Problem:
According to the seminar text on academic mobility, since which age has the international regulation of cross-border academic mobility and knowledge as "capital" developed?

Reading passage:
☆ ☆ ☆ ☆ ☆

AMIN in association with the CES Education Research Seminar Programme welcomed Dr Terri Kim (UEL CASS School of Education and Communities)


In this seminar, Terri offered a brief overview of the state of the field of academic mobilities research and policy before illustrating my current work on the relationship between transnational academic mobility and the varieties of academic capitalism. Academic mobility crossing borders has existed since ancient times, but the international regulation of cross-border academic mobility and knowledge as ‘capital’ is a more modern phenomenon developed since the age of mercantilism (in the 17th through 19th centuries) in the rise of nation-states. In the age of academic capitalism, universities are conscripted as part of knowledge economy and the importation of scientists and scholars are considered more strategically necessary for scientific knowledge transfer and innovation in international competition. However, it is not straightforward how they make their way within global academic hierarchies. Terri's current research attempts to illuminate unequal power relations which are at work in the process of forming and shaping academic ‘capital’ among globally mobile academics. The analysis of this paper will focus on the transnational cultural dimensions of academic mobility and knowledge creation and their mutual entanglement in the conventional boundaries and hierarchies.

☆ ☆ ☆ ☆ ☆

Data for analysis:
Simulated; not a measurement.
{"formula": "LaIr2Si", "space_group": "I4_1/amd", "property": "optical response and colour of a metal", "method": {"name": "r²SCAN", "program": "dft", "known_error": "In our tests on 21 metals, its reflectance near 633 nm missed the measured one by 4 percentage points in the median, but by 19 to 28 in copper, TiN and AuAl₂, and in an earlier test by 38 in VN."}, "notes": ["The spectrum is that of independent particles, without local fields or spin–orbit coupling. The free electrons' damping isn't calculated, but taken as 0.1 eV. The transitions between bands are smeared by 0.1 eV, and their lifetimes, which would smooth peaks and dips, are left out.", "A reflectance is a flat surface's at normal incidence, and the colour is that of its mirror reflection in daylight. They and ε are means over polarisations. The film is free-standing and has that mean ε, and the sunlight is AM1.5G. The sphere is far smaller than the wavelength, and a value for a range is a mean over photon energy.", "r²SCAN misplaces the f levels of La, so the transitions from or to them are unreliable.", "The lowest plasmon is taken as the first energy at which ε₁ rises through zero with an ε₂ under 2, or under 5 if that zero is sharp. The strongest peak of energy loss can lie far higher. Over 8 eV ε₁ often grazes zero, so the plasmon can be many eV wide, and another zero could have counted. Its energy hasn't been tested against measurement."], "structure": {"origin_choice": 2, "cell": {"a": 4.142, "c": 35.39}, "sites": [["La", "8e", 0, 0.25, 0.0496], ["Ir", "4a", 0, 0.75, 0.125], ["Ir", "4b", 0, 0.25, 0.375], ["Ir", "8e", 0, 0.25, 0.228], ["Si", "8e", 0, 0.25, 0.1605]], "relaxed_in": "r²SCAN", "starting_structure": "a calculated one, made by putting other elements into a structure from the Materials Project or the Crystallography Open Database and relaxing it with the learned potential PET-OMat"}, "values": {"unscreened_plasma_energy_of_free_electrons_eV": 2.14, "least_unscreened_plasma_energy_over_polarisations_eV": 1.83, "polarisation_of_plasmon_and_onset": "across c", "lowest_plasmon_eV": 15.42, "interband_onset_eV": null, "reflectance_percent": {"450 nm": 50, "550 nm": 53, "633 nm": 53, "650 nm": 53}, "permittivity_at_633_nm": {"ε1": 6.3, "ε2": 23}, "interband_ε2": {"0.5 eV": 32, "0.75 eV": 32, "1 eV": 27, "1.25 eV": 31, "1.5 eV": 28, "2 eV": 23, "3 eV": 15, "5 eV": 8.3}, "colour_CIELAB": {"L*": 78, "a*": -1, "b*": 2, "C*": 3}, "sunlight_absorbed_by_an_opaque_piece_percent": 46, "daylight_through_a_10_nm_film_percent": 20, "width_of_hyperbolic_range_eV": 0.0, "absorption_of_a_small_sphere_in_water_um2_per_um3": {"400 to 700 nm": 13, "700 to 1350 nm": 3.9}, "mean_interband_ε2_from_800_to_2500_nm": 30}, "ground_state": {"method": "r²SCAN", "program": "dft", "energy_above_hull_meV_per_atom": 0, "magnetic_order": "none"}, "notes_on_the_results": {"notes": ["The free electrons' plasma energy is 2.14 eV (2.3 across c and 1.8 along c). The plasmon is given for light polarised across c, where the crystal conducts best. That polarisation's ε₁ first rises through zero at 0.34 eV, but with an ε₂ of 41 that is too damped to count as a plasmon. The lowest zero that is sharp, or has little loss, is the plasmon at 15.42 eV.", "For light polarised across c, the ε₂ of the transitions between bands is already over 1 at 0.3 eV, the lowest energy that is looked at, so no onset is given. A clear window, in which it stays under 1 just above the plasmon, is looked for only where the plasmon lies under 5 eV.", "The absorption of a small sphere of it in water has no strong, clear peak between 0.5 and 5 eV, but rises to 51 μm² per μm³ by 5 eV. The sphere's plasmon needs ε₁ near −3.5 and a small ε₂.", "From 3.64 eV to 4.18 eV, ε₁ is negative for one polarisation and positive for another, and that is the widest of several such stretches. But to count as hyperbolic it has to be larger in size than ε₂ in both, and no such range is 0.05 eV wide. Within that stretch it comes nearest at 3.84 eV, where ε is 1.9 + 11i across c and −2.3 + 12i along c."]}, "run_times": {"this_property": ["r²SCAN single point with independent-particle optics (16 atoms, 256 k-points, 128-point k-mesh for the optics, 276 bands, k·p interpolation between the k-points): 4.9 min on 4 vCPUs (Intel Xeon)."]}}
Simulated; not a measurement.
{"formula": "Cu2MgSiTe4", "space_group": "I-42m", "property": "point defect", "of": {"defect": "Cu on Mg's site"}, "method": {"name": "r²SCAN+rVV10 supercell at one k-point, searched from several starting structures in PBEsol, corrected for its size, and set against HSE06's band edges", "program": "VASP 6.6.1, with our DFT code for the band edges and the permittivity, and pydefect 0.10.1 for the correction", "known_error": "This sort of defect wasn't checked systematically, but donors' levels deeper than 0.1 eV were 0.4 eV from measured ones on average, and anion vacancies' 0.6 eV; formation energies were 0.5 eV off for Schottky and Frenkel pairs, nearly all in halides, and a like calculation of neutral oxygen vacancies was 0.8 eV off."}, "notes": ["Charges from +1 to −3 were calculated, in a supercell of 48 atoms whose images lie 11.3 Å apart. There, at one mean-value k-point, away from Γ, VASP relaxed 15 defect structures with PBEsol, and then, with r²SCAN+rVV10, the best at each charge that the defect held. A relaxation stops, often at its first step in the second functional, once it is predicted to gain under 4 meV more in the first or 8 meV in the second, and that gain is counted. One that runs out of steps may have up to 50 meV left. The size correction (after Kumagai and Oba) uses a static permittivity of 10.5 to 11.1 by axis.", "Where Cu has a partly filled d or f shell, its levels are less sure, since r²SCAN misplaces such a shell.", "Only the nearest neighbours are listed, so longer bonds may be left out.", "The remaining notes are on the crystal's structure and ground state.", "r²SCAN+rVV10 puts Cu's and Ag's filled d levels too high, so such a compound's gap is typically 0.6 to 1.1 eV too narrow, and can close.", "With spin–orbit coupling a gap in r²SCAN+rVV10 is usually too narrow, so it needn't be nearer the real one than the gap without."], "values": {"host_band_gap_eV": 1.56, "stable_charges": [0, -1], "transition_levels": [{"charges": "0/-1", "above_valence_band_eV": 0.07, "below_conduction_band_eV": 1.49, "kind": "shallow acceptor"}], "formation_energy_with_fermi_level_at_valence_band_top_eV": {"0": 0.52, "-1": 0.59}, "formation_energy_with_fermi_level_in_mid_gap_eV": -0.19, "growth_for_these_energies": {"favours_the_defect": "most", "chemical_potentials_from_elements_at_0_K_eV": {"Cu": -0.1, "Mg": -1.91}, "in_equilibrium_with": ["the phases into which the crystal would decompose, in its place", "solid Cu₄Si from our own calculations", "solid MgTe from the Materials Project", "solid Si₂Te₃ from our own calculations", "solid Cu₃SiTe₄ from Alexandria"]}}, "structure": {"cell": {"a": 6.11, "c": 11.741}, "sites": [["Cu", "4d", 0, 0.5, 0.25], ["Mg", "2a", 0, 0, 0], ["Si", "2b", 0, 0, 0.5], ["Te", "8i", 0.232, 0.232, 0.3667]], "relaxed_in": "r²SCAN+rVV10", "starting_structure": "a calculated one, made by putting other elements into a structure from the Materials Project or the Crystallography Open Database and relaxing it with the learned potential PET-OMat"}, "ground_state": {"method": "r²SCAN+rVV10", "program": "our DFT code", "energy_above_hull_meV_per_atom": 25, "magnetic_order": "none"}, "notes_on_the_results": {"notes": ["Aligned by the mean electrostatic potential, HSE06's valence-band top lies 0.45 eV below r²SCAN+rVV10's, and its conduction-band bottom 0.09 eV above r²SCAN+rVV10's, whose gap is 1.02 eV with the supercell's settings. These values leave out spin–orbit coupling, which narrows the ground state's gap by 0.15 eV. Unless it is said below, a deep level stays put while those edges move, so its depth changes by that edge's shift.", "The level (0/−1) is shallow: no deeper state of its hole was found by a search that began in PBEsol, and a hydrogen-like model with a calculated band mass of 0.58 free-electron masses binds it by roughly 0.07 eV.", "At a charge of −1, it has 4 Te at 2.61 Å, where Mg had 4 Te at 2.80 Å.", "These energies put the crystal 25 meV per atom above its competing phases of other formulas, which is within the functional's error, so it is taken as level with them, which narrows the chemical potentials' range or fixes them.", "With the Fermi level less than 0.97 eV below the conduction-band bottom its energy is below zero, so it would form until it had pushed the Fermi level back."]}, "run_times": {"this_property": ["Our DFT code, r²SCAN single point, 2 runs (8 atoms): 13 s (75 k-points) and 15 s (200 k-points) on 4 vCPUs (Intel Xeon).", "Our DFT code, r²SCAN single point with band energies, 3 runs (8 atoms): from 6 s (75 k-points, bands at 14 k-points) to 10 s (75 k-points, bands at 49 k-points) on 4 vCPUs, summing to 24 s.", "Our DFT code, HSE06 single point with band energies (8 atoms, 75 k-points, bands at 4 k-points): 74 s on 16 vCPUs (AMD EPYC).", "Our DFT code, r²SCAN DFPT Γ-point phonons, permittivity and Born charges with their ground state (8 atoms, 5×5×5 k-mesh, further k-points of its own for the field's response): 60 s on 16 vCPUs (AMD EPYC).", "pydefect, finite-size charge corrections, 14 runs: 1 to 3 s each on 4 vCPUs (AMD EPYC), summing to 25 s.", "Its runs, timed or not, include those on the perfect crystal, and any on an element, but not those behind its hull of competing phases."]}}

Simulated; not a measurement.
{"formula": "Co2P5O16", "space_group": "P2/c", "property": "electric field gradients and quadrupole couplings", "method": {"name": "r²SCAN+U (U = 2.3 eV on Co)", "program": "dft", "known_error": "In our tests on 74 crystals, none a known magnet or with a U, 83 quadrupole couplings lay typically 10% from the measured ones, but small ones can be far off, and in four salts with nearly degenerate d orbitals Fe's Mössbauer splittings were mostly 1.6 to 3 times too large."}, "notes": ["The gradients are for atoms at rest. Vzz is the tensor's principal value of largest size. A coupling is the size of eQVzz/h, for the isotope's tabulated quadrupole moment Q (Stone, IAEA, INDC(NDS)-0833, 2021). A site's number counts its element's sites in the structure's order.", "The gradients are those of the magnetic state, whose order, uneven filling of the orbitals or slight distortion can give a site a gradient or an asymmetry that the structure's symmetry forbids. Where it makes a site's atoms differ, the largest is given. An NQR line leaves out the hyperfine field of that order, which would split it.", "The remaining notes are on the crystal's structure and ground state.", "r²SCAN+U can choose the wrong magnetic order, or give one to a crystal that really has none."], "caution": "Some of these results are doubtful; see the notes after them.", "values": {"sites": {"Co": {"Vzz_1e21_V_per_m2": -2.93, "asymmetry": 0.19, "Vzz_axis": "at 54° to its shortest bond (to O)", "isotope": "59Co", "quadrupole_coupling_size_MHz": 29.8, "highest_NQR_line_MHz": 6.36}, "P1": {"Vzz_1e21_V_per_m2": -7.01, "asymmetry": 0.34}, "P2": {"Vzz_1e21_V_per_m2": 4.92, "asymmetry": 0.68}, "P3": {"Vzz_1e21_V_per_m2": -6.16, "asymmetry": 0.52}, "O1": {"Vzz_1e21_V_per_m2": -8.66, "asymmetry": 0.98, "isotope": "17O", "quadrupole_coupling_size_MHz": 5.36, "highest_NQR_line_MHz": 1.42}, "O2": {"Vzz_1e21_V_per_m2": 11.0, "asymmetry": 0.55, "isotope": "17O", "quadrupole_coupling_size_MHz": 6.81, "highest_NQR_line_MHz": 1.94}, "O3": {"Vzz_1e21_V_per_m2": 10.5, "asymmetry": 0.41, "isotope": "17O", "quadrupole_coupling_size_MHz": 6.5, "highest_NQR_line_MHz": 1.89}, "O4": {"Vzz_1e21_V_per_m2": 13.6, "asymmetry": 0.35, "isotope": "17O", "quadrupole_coupling_size_MHz": 8.4, "highest_NQR_line_MHz": 2.46}, "O5": {"Vzz_1e21_V_per_m2": 13.7, "asymmetry": 0.38, "isotope": "17O", "quadrupole_coupling_size_MHz": 8.49, "highest_NQR_line_MHz": 2.48}, "O6": {"Vzz_1e21_V_per_m2": 10.2, "asymmetry": 0.73, "isotope": "17O", "quadrupole_coupling_size_MHz": 6.34, "highest_NQR_line_MHz": 1.75}, "O7": {"Vzz_1e21_V_per_m2": 10.2, "asymmetry": 0.48, "isotope": "17O", "quadrupole_coupling_size_MHz": 6.29, "highest_NQR_line_MHz": 1.81}, "O8": {"Vzz_1e21_V_per_m2": 11.1, "asymmetry": 0.47, "isotope": "17O", "quadrupole_coupling_size_MHz": 6.89, "highest_NQR_line_MHz": 1.99}}}, "structure": {"cell": {"a": 4.845, "b": 6.545, "c": 18.322, "beta": 91.15}, "sites": [["Co", "4g", 0.2388, 0.1794, 0.4072], ["P", "2e", 0, 0.247, 0.25], ["P", "4g", 0.2532, 0.1289, 0.5747], ["P", "4g", 0.2734, 0.4521, 0.1307], ["O", "4g", 0.0489, 0.0545, 0.9357], ["O", "4g", 0.0775, 0.3471, 0.0791], ["O", "4g", 0.1409, 0.1227, 0.3079], ["O", "4g", 0.2111, 0.4002, 0.2138], ["O", "4g", 0.2225, 0.3099, 0.6332], ["O", "4g", 0.3507, 0.2243, 0.5048], ["O", "4g", 0.4228, 0.4219, 0.3802], ["O", "4g", 0.4395, 0.0232, 0.1119]], "relaxed_in": "r²SCAN+U (U = 2.3 eV on Co)", "starting_structure": "a calculated one from the Materials Project"}, "ground_state": {"method": "r²SCAN+U", "program": "dft", "energy_above_hull_meV_per_atom": 58, "magnetic_order": "ferromagnetic", "kind_of_order_is_decided_in_this_method": false}, "notes_on_the_results": {"notes": ["By Löwdin's projections, Co's d orbitals hold 7.07 electrons, and dxy + dx²−y² − (dxz + dyz)/2 − dz² is −0.10, with z along the axis of Vzz. These counts move charge from anions to cations, so they compare only between sites with like neighbours, and to about 0.03 electron. A positive imbalance makes Vzz more positive, but uneven p orbitals, which aren't counted, often outweigh it.", "Where the asymmetry is near 1, Vzz's sign and axis say little.", "The remaining notes are on the crystal's structure and ground state.", "The magnetic order is undecided, since the lowest states are too close to rank with confidence.", "The gap depends on the order: in r²SCAN+U and on the same k-points, another state, with opposed spins and no net moment, has a gap that is 0.06 eV wider.", "Where a spin is spread over several atoms, as here, the gap in r²SCAN+U was mostly from a tenth to nearly all of HSE06's in our tests."]}, "run_times": {"this_property": ["r²SCAN+U single point with electric field gradients (46 atoms, 64 k-points, spin-polarised): 2.4 min on 16 vCPUs (AMD EPYC).", "r²SCAN+U single point (46 atoms, 64 k-points, spin-polarised): 2.6 min on 16 vCPUs (AMD EPYC).", "Together these used 81 vCPU-minutes."]}}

☆ ☆ ☆ ☆ ☆

Response:
The age of mercantilism (in the 17th through 19th centuries)